### ABOUT THIS TASK
Return the following from the records below: each line, word for word, starting with the line that contains "calculated least direct gap: 5.43 eV" and going on through the line that contains "initial-state O 1s binding-energy shift (relative to the", with nothing outside that range.

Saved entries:
Segment Open
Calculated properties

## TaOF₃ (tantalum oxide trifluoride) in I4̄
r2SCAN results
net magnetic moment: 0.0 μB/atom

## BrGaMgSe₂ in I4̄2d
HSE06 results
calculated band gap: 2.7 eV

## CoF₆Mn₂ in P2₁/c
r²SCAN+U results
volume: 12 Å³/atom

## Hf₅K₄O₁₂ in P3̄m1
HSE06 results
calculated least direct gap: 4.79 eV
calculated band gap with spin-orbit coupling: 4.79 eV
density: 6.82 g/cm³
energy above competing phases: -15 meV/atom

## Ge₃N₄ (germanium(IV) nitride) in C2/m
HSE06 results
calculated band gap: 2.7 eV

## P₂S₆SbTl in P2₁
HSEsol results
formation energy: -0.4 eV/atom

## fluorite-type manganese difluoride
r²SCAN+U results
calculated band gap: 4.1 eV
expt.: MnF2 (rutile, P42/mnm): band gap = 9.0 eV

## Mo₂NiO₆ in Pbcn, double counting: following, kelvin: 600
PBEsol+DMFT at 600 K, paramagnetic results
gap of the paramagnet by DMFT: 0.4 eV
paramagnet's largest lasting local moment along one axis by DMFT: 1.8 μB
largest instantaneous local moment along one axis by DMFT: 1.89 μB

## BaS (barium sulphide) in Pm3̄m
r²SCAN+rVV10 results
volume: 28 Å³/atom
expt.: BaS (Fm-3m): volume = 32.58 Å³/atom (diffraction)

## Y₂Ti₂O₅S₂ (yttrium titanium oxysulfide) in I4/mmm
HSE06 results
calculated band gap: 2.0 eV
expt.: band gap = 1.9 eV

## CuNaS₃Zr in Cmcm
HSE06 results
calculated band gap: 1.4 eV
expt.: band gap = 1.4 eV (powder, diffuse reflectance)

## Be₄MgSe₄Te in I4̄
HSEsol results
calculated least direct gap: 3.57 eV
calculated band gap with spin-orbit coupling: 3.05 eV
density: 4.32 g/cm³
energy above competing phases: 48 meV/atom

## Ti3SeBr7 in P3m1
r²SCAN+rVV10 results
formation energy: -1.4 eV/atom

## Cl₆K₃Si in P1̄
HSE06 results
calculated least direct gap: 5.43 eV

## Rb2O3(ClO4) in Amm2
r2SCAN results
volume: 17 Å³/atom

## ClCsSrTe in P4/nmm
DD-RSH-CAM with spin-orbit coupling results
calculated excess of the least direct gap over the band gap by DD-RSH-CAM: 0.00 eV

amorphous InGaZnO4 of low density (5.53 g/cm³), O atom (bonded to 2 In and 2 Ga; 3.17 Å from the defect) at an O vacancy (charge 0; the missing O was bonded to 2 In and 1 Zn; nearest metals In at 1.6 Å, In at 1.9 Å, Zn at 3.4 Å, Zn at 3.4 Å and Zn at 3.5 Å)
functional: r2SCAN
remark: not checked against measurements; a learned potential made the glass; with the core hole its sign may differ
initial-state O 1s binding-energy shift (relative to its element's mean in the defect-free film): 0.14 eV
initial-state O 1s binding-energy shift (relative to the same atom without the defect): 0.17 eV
Segment Closed
Segment Open
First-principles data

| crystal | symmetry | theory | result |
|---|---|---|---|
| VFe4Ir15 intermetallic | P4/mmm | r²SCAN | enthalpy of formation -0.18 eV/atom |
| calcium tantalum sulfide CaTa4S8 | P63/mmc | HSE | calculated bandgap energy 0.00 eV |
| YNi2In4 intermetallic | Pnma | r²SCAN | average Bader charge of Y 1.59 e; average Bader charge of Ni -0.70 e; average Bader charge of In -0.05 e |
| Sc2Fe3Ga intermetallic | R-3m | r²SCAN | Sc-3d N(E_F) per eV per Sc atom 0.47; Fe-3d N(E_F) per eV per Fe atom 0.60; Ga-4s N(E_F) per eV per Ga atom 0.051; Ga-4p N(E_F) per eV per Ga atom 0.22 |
Segment Closed
### EXERCISE SOLUTION
calculated least direct gap: 5.43 eV

## Rb2O3(ClO4) in Amm2
r2SCAN results
volume: 17 Å³/atom

## ClCsSrTe in P4/nmm
DD-RSH-CAM with spin-orbit coupling results
calculated excess of the least direct gap over the band gap by DD-RSH-CAM: 0.00 eV

amorphous InGaZnO4 of low density (5.53 g/cm³), O atom (bonded to 2 In and 2 Ga; 3.17 Å from the defect) at an O vacancy (charge 0; the missing O was bonded to 2 In and 1 Zn; nearest metals In at 1.6 Å, In at 1.9 Å, Zn at 3.4 Å, Zn at 3.4 Å and Zn at 3.5 Å)
functional: r2SCAN
remark: not checked against measurements; a learned potential made the glass; with the core hole its sign may differ
initial-state O 1s binding-energy shift (relative to its element's mean in the defect-free film): 0.14 eV
initial-state O 1s binding-energy shift (relative to the same atom without the defect): 0.17 eV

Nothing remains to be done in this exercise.